AG Securities v Vaughan - The four unities
(1) Unity of possession: each co-owner is as much entitled to possession of any part of the land as the others. No co-owner can be excluded from any part of the land
(2) Unity of interest: The interest in land held by each co-owner must be of the same nature and duration
(3) Unity of title: all co-owners must acquire their title from the same document
(4) Unity of time: the interest of each co-owner must vest/take effect at the same time.
Survivorship
- Joint tenants are regarded as a single entity, and therefore when one joint tenant dies, survivorship applies. The notional interest of the deceased joint tenant accrues to the surviving joint tenants
- Survivorship operates automatically as soon as the joint tenant dies. It is unaffected by any provision in a will, or by the intestacy rules if there is no will. Any provision in a will to leave a joint tenant’s interest to someone will have no effect (Re Caines deceased)
- Survivorship does not apply to an interest held by a tenant in common.
Legal title
- the public face of co-ownership
- (1) maximum of four legal owners (Trustee Act 1925, s 34(2))
- (2) trustees must be ‘sui juris’ (of full age and sound mind) (LPA 1925, s 1(6))
- If land is transferred to more than four people, the first four named who are sui juris will be the legal title holders (LPA 1925, s 34(2))
- Legal title holders must hold the property as joint tenants; they must have the four unities
- The legal joint tenancy cannot be severed to make a tenancy in common (LPA 1925, s 36(2))
Equitable title
- The private face of co-ownership; does not appear on the registers of title.
- much more flexible; can be constructed to reflect the wishes of the owners
- no limit on the number of people who can hold an equitable interest, nor must they be sui juris
- equitable owners can choose whether they hold equitable title as joint tenants (for which they must have the four unities) or tenants in common
- if they hold it as tenants in common, each owner will have a ‘distinct but undivided’ share in the property
- an equitable joint tenancy can be severed by an joint tenant so that that person in future holds a separate share as a tenant in common.
Equitable title: joint tenancy or tenancy in common?
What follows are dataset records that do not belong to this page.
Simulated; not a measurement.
{"formula": "Ba2Fe2Ti4O13", "space_group": "C2/m", "property": "magnetic ground state among collinear orders", "method": {"name": "r²SCAN+U (U = 2.5 eV on Fe and 1.4 eV on Ti)", "program": "dft", "known_error": "On oxides and halides with a U in our tests, it told rightly whether a magnet has a net moment or is an antiferromagnet in 158 of 184, missed measured ordered moments by 0.3 μB on average, and gave an order to 10 of 11 that really have none. Its competing phases and elements may have used one too. Put on one zero, their energies agreed within 0.13 meV per atom in nine of ten, but about one magnetic run in fifty ended in another state."}, "notes": ["The moments are spins alone, and a site's is that within a sphere whose radius is about 0.4 of its atom's shortest bond.", "A label such as O3 counts that element's sites, in the structure's order.", "In our tests on oxides, the gap in r²SCAN with a U missed measured ones by 0.5 eV on average, and was about as often too wide as too narrow."], "caution": "Some of these results are doubtful; see the notes after them.", "values": {"magnetic_order": "antiferromagnetic", "kind_of_order_is_decided_in_this_method": true, "net_moment_μB_per_formula_unit": 0.0, "site_moments_μB": {"Fe": [3.89, -3.89], "O3": [0.09, -0.09], "O4": [0.11, -0.11], "O6": [0.07, -0.07], "O7": [0.09, -0.09]}, "list_of_orders": [{"order": "the ground state's order (spins opposed in all of the Fe–Fe pairs at 3.90 Å, half at 4.65 Å, half at 5.33 Å and half at 7.88 Å)", "energy_meV_per_magnetic_atom": -95}, {"order": "spins opposed in none of the Fe–Fe pairs at 3.90 Å, all at 4.65 Å, all at 5.33 Å and none at 7.88 Å", "energy_meV_per_magnetic_atom": -1.7}, {"order": "spins opposed in none of the Fe–Fe pairs at 3.90 Å, all at 4.65 Å, none at 5.33 Å and none at 7.88 Å", "energy_meV_per_magnetic_atom": -1.5}, {"order": "spins opposed in none of the Fe–Fe pairs at 3.90 Å, all at 4.65 Å, all at 5.33 Å and all at 7.88 Å", "energy_meV_per_magnetic_atom": -1.4}, {"order": "parallel spins", "energy_meV_per_magnetic_atom": 0}]}, "structure": {"cell": {"a": 15.257, "b": 3.893, "c": 9.161, "beta": 98.69}, "sites": [["Ba", "4i", 0.4499, 0, 0.2314], ["Fe", "4i", 0.2408, 0, 0.7673], ["Ti", "4i", 0.1212, 0, 0.0898], ["Ti", "4i", 0.168, 0, 0.4378], ["O", "2a", 0, 0, 0], ["O", "4i", 0.0708, 0, 0.299], ["O", "4i", 0.1286, 0, 0.6148], ["O", "4i", 0.1642, 0, 0.9151], ["O", "4i", 0.2354, 0, 0.2404], ["O", "4i", 0.2992, 0, 0.569], ["O", "4i", 0.3683, 0, 0.8874]], "relaxed_in": "r²SCAN+U (U = 2.5 eV on Fe and 1.4 eV on Ti)", "starting_structure": "a calculated one from the Alexandria database"}, "ground_state": {"method": "r²SCAN+U", "program": "dft", "energy_above_hull_meV_per_atom": 7}, "notes_on_the_results": {"notes": ["By their coarse meshes of k-points, the list's energies can be several meV off.", "Spins are opposed in all of the Fe–Fe pairs at 3.89 Å and in half at 4.66 Å. The spins form (110) layers 2.0 Å apart, two up and two down. The pairs that O bridges at over 140° are Fe–O–Fe at 3.89 Å (158°), all opposed.", "This is the lowest state found from ten collinear starts. The list's distances and energies, per Fe, are from rougher runs with fewer k-points, on the structure relaxed from parallel spins. With the two compared states relaxed and with the full k-points, this state lies 98 meV per Fe below parallel spins. The list leaves out further states, from −1.2 up."]}}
"O123–Sn246": 1.94, "O130–Sn246": 1.93, "O205–H247": 0.98}, "broken_bonds_angstrom": {"Ga11–O205": 2.87, "Zn54–O61": 3.28}}], "r²SCAN": [{"eV_higher": 0.07, "net_spin_moment_mu_B": 0, "new_bonds_angstrom": {"Zn54–O108": 2.1, "O61–Sn246": 1.95, "O72–Sn246": 1.99, "O123–Sn246": 1.95, "O130–Sn246": 1.95, "O205–H247": 0.99}, "broken_bonds_angstrom": {"Ga11–O205": 2.88, "Zn54–O61": 3.27}}, {"eV_higher": 0.15, "net_spin_moment_mu_B": 0, "new_bonds_angstrom": {"Zn54–O108": 2.09, "O61–Sn246": 1.99, "O61–H247": 1.06, "O72–Sn246": 1.98, "O123–Sn246": 1.91, "O130–Sn246": 1.93}, "broken_bonds_angstrom": {"Zn54–O61": 3.09}}, {"eV_higher": 0.37, "net_spin_moment_mu_B": 0, "new_bonds_angstrom": {"In28–O212": 2.45, "Zn49–O61": 2.2, "Zn54–O108": 2.13, "O61–Sn246": 1.92, "O72–Sn246": 1.96, "O123–Sn246": 2.03, "O123–H247": 0.98, "O130–Sn246": 1.93}, "broken_bonds_angstrom": {"In28–O223": 2.6, "In30–O123": 2.71, "Zn49–O178": 2.44, "Zn54–O61": 2.79}}, {"eV_higher": 0.51, "net_spin_moment_mu_B": 0, "new_bonds_angstrom": {"Ga5–O89": 2.27, "Zn49–O61": 2.03, "Zn52–O179": 2.23, "Zn54–O108": 2.21, "O61–Sn246": 1.95, "O72–Sn246": 1.98, "O123–Sn246": 1.96, "O130–Sn246": 2.07, "O130–H247": 0.98, "O203–Sn246": 2.1}, "broken_bonds_angstrom": {"Ga5–O203": 2.77, "In36–O130": 3.26, "Zn44–O89": 2.99, "Zn49–O178": 2.62, "Zn54–O61": 2.53}}, {"eV_higher": 0.62, "net_spin_moment_mu_B": 0, "new_bonds_angstrom": {"Zn54–O108": 2.15, "O61–Sn246": 1.92, "O72–Sn246": 1.97, "O123–Sn246": 1.93, "O130–Sn246": 2.04, "O130–H247": 1.0}, "broken_bonds_angstrom": {"Zn54–O61": 2.66, "Zn56–O130": 3.02}}, {"eV_higher": 1.4, "net_spin_moment_mu_B": 0, "new_bonds_angstrom": {"Zn49–O61": 2.17, "Zn54–O108": 2.1, "O61–Sn246": 1.94, "O72–Sn246": 2.12, "O72–H247": 0.99, "O123–Sn246": 1.92, "O130–Sn246": 1.94}, "broken_bonds_angstrom": {"Zn49–O178": 2.55, "Zn50–O114": 2.49, "Zn54–O61": 2.77}}]}}, "charges_tried_and_not_held_with_the_passivant": {"HSE06": {"+1": "an electron lay in the stack's own empty states, wholly or in part"}, "r²SCAN": {"+1": "an electron lay in the stack's own empty states, wholly or in part"}}, "run_times": ["r²SCAN relaxation in our DFT code, 67 runs (245 to 246 atoms): 71 to 609 s each on 16 vCPUs (AMD EPYC, Intel Xeon).", "search of the defect's forms with the learned potential PET-MAD, 6 runs (245 to 246 atoms): 263 to 546 s each on 16 vCPUs (AMD EPYC, Intel Xeon).", "r²SCAN single point with a search for lower states in our DFT code, 8 runs (245 to 246 atoms): 120 to 481 s each on 16 vCPUs (AMD EPYC, Intel Xeon).", "r²SCAN rough single points on the proposed forms in our DFT code, 15 runs (245 to 246 atoms): 73 to 211 s each on 16 vCPUs (AMD EPYC, Intel Xeon).", "relaxations with a learned potential, and not DFT, 12 runs (245 to 246 atoms): 8 to 21 s each on one shared H100.", "HSE06 relaxation in our DFT code, 7 runs (245 to 246 atoms): 16 to 69 s each on one H200.", "HSE06 single point with a search for lower states in our DFT code, 4 runs (245 to 246 atoms): 33 to 41 s each on one H200.", "HSE06 relaxation in our DFT code, 4 runs (245 to 246 atoms): 404 to 1,465 s each on 16 vCPUs (AMD EPYC, Intel Xeon).", "HISS single point with a search for lower states in our DFT code, 3 runs (245 to 246 atoms): 61 to 76 s each on one H200.", "TASK single point with a search for lower states in our DFT code, 2 runs (245 atoms): 119 to 198 s each on 16 vCPUs (AMD EPYC, Intel Xeon).", "r²SCAN displacements of hydrogen in our DFT code (246 atoms): 744 s on 16 vCPUs (Intel Xeon).", "HSE06 relaxation in our DFT code (246 atoms): 61 s on one H100.", "HSE06 single point with a search for lower states in our DFT code (246 atoms): 37 s on one H100."]}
[-4.704, 7.349, 14.818], [-1.482, 9.746, 14.801], [1.636, 3.568, 14.829], [0.116, 0.926, 14.875], [-4.219, 2.686, 14.849], [-4.134, 11.264, 14.858], [-6.636, 5.902, 14.879], [-4.941, 5.666, 14.874], [-3.976, 4.387, 14.888], [-0.044, 5.821, 16.018], [-2.44, 8.995, 16.03], [3.128, 8.227, 16.073], [-3.221, 3.391, 16.071], [-5.661, 6.646, 16.113], [-2.85, 6.246, 16.728], [-5.233, 9.403, 16.729], [0.344, 8.612, 16.733], [-6.053, 3.853, 16.837], [-0.389, 3.003, 16.774], [-3.222, 3.39, 17.703], [-5.655, 6.63, 17.741], [-0.029, 5.808, 17.668], [-2.44, 9.006, 17.666], [3.146, 8.233, 17.708], [-3.964, 4.374, 18.921], [1.652, 3.567, 18.978], [-0.761, 6.771, 18.915], [-3.17, 9.987, 18.896], [-1.565, 1.158, 18.964], [-4.209, 2.682, 18.928], [-6.618, 5.889, 18.966], [-0.997, 5.082, 18.906], [-3.408, 8.296, 18.911], [2.208, 7.493, 18.95], [-2.275, 4.13, 18.926], [-4.686, 7.34, 18.964], [0.932, 6.53, 18.919], [-1.476, 9.749, 18.901], [0.127, 0.92, 18.935], [-2.517, 2.44, 18.954], [-4.925, 5.65, 18.958], [0.691, 4.84, 18.92], [-1.718, 8.052, 18.913], [-4.128, 11.267, 18.922], [-3.245, 3.43, 20.163], [-5.646, 6.605, 20.214], [-0.042, 5.793, 20.146], [-2.452, 9.03, 20.134], [3.197, 8.209, 20.182], [-2.84, 6.259, 21.12], [-5.225, 9.43, 21.139], [0.341, 8.618, 21.031], [-6.076, 3.798, 21.151], [-0.419, 2.985, 21.128]]}}], "notes_on_the_results": {"notes": ["the search could add or remove atoms at the chemical potentials given, as if from a reservoir, and the interface energy includes what that gained; had the two crystals been their only source, with pure elements left over, the same cells would give 1.86 J/m², or less if those elements reacted in turn"]}, "run_times": ["structure search with the learned potential PET-MAD, 2 runs (156 to 193 atoms): 993 to 1,185 s each on 16 vCPUs (AMD EPYC).", "r²SCAN relaxation in our DFT code, 2 runs (156 to 193 atoms): 430 to 1,718 s each on 16 vCPUs (AMD EPYC).", "r²SCAN single point in our DFT code (156 atoms): 1,158 s on 16 vCPUs (Intel Xeon).", "r²SCAN single point in our DFT code (193 atoms): 578 s on 60 vCPUs (AMD EPYC)."]}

- Equitable title can be held as a joint tenancy if the four unities are present. If they are not, there will be a tenancy in common
- It is possible for the parties to make an express declaration that they hold the beneficial interest as joint tenants. The four unities must still be present.
- Even if the four unities are present, an express declaration that the owners hold as tenants in common will prevail (Pink v Lawrence)
- Falling short of express declaration, words such as ‘in equal shares’ or ‘equally’ may be present, which indicate the parties intend to have shares.
- A rebuttable presumption of a tenancy in common will arise where:
(a) the land is a business asset (Lake v Craddock)
(b) the purchase price of a non-domestic property has been paid in unequal shares (Bull v Bull)
Severance
- The process of converting an equitable interest held as a joint tenancy into an interest held as a tenancy in common.
- Legal title cannot be severed, but equitable title can be.
- It is open to any joint tenant to sever the joint tenancy
- They may want to do this in order to exclude the operation of survivorship
- Severance does not bring co-ownership to an end; it just changes the basis on which the equitable co-owners continue to hold the equitable title
Two basic ways equitable joint tenancy can be severed (s 36(2) LPA 1925)
(1) Severing joint tenant can give a notice in writing to all of the other equitable joint tenants
(2) The joint tenant can do ‘other acts or things’, or behave in such a way that the joint tenancy is severed.
- The severing must take place during the joint tenant’s lifetime. Making a will does not sever a joint tenancy because survivorship takes place immediately on death (re Caines deceased)
The effect of severance
That person will in future hold a tenancy in common which is an equal share, based on the number of former joint tenants rather than on the proportion of contributions made to the initial price.